In the United States, “high school” is understood to be a four-year course of study that leads to a diploma. When schools report dropout rates, they do so within the framework of the standard four-year course of study.
Researchers who study the dropout problem determine how many students entered ninth grade in District X in a given September. Next, they examine records over the subsequent four years. Investigators look for documented transfers into and out of the district, transfers within the district, switching to home schooling, etc. They then determine how many students in that cohort graduated from 12th grade four years later.
The basic process is simple, but there are complicating factors. For example, each state or district has to decide whether students who completed the required number of credits in four years, but failed to graduate because they did not pass the proficiency test are counted as dropouts. Those kinds of questions can result in “messy” data, but the data are easy enough to keep clean if the system is consistent.
The WCSD reports on dropouts in a way that contributes to the data’s messiness. The figure the WCSD labels the “overall dropout rate” is actually the average dropout rate per year in a four-year process. By giving a snapshot of one-fourth of the data rather than reporting on the four-year program, the WCSD Web site misleads.
For example: One hundred couples marry in 1980. Five couples divorce in the fourth year and five more in the fifth year. In 1985, the overall divorce rate would have been reported as 10 percent, not 2 percent.
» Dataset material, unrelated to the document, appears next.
Estimates from a network trained on simulations for materials that may not exist (not simulated directly).

Calculations on In4GaBi3 (C2/m) with ML-r2SCAN+rVV10 yield an absorption cross section per unit volume of a small sphere in water from 700 to 1350 nm of 1.80 μm²/μm³. Calculations on Y8GaU4 (I4/m) with ML-r²SCAN yield a universal anisotropy of 0.67. Calculations on Pb4Al3Ge (C2/m) with ML-PBEsol yield a Fermi-level density of states of 0.406 per eV per atom. With ML-r2SCAN+rVV10, we obtain for Cr(110) on Ti-ended TiB2(0001) (aluminium diboride structure) an interfacial spacing d of 2.39 Å. With ML-r2SCAN+U and HSE06, we obtain for CaSnO3 (P21/c) a highest polar LO phonon frequency of 721 cm-1. With ML-r2SCAN+rVV10, we obtain for the (100) surface plane of MgSr2S3 (Cmc2_1) an estimated surface bandgap E_g of 3.07 eV. With ML-r2SCAN+rVV10 shifted to the HSE06 gap, we obtain for In6Sb2As3P (P1) a photon energy at which the direct absorption coefficient reaches 10 μm⁻¹ of 1.93 eV. With ML-r²SCAN, we obtain for Sc6InGa2Fe6Sn (Fm-3m) a lowest-energy plasmon of 14.7 eV.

It makes no sense to report average yearly divorce rates as “overall divorce rate” because marriage is understood as a lifelong commitment.
All taxpayers in Washoe County have a right to know what the actual high school dropout rate is in WCSD—meaning, how many kids start high school but don’t finish. It is misleading for the WCSD to claim that the "overall dropout rate" in 2001-2002 was 3.4 percent. The actual dropout rate in WCSD for any given four-year cadre is probably in the 20-30 percent range.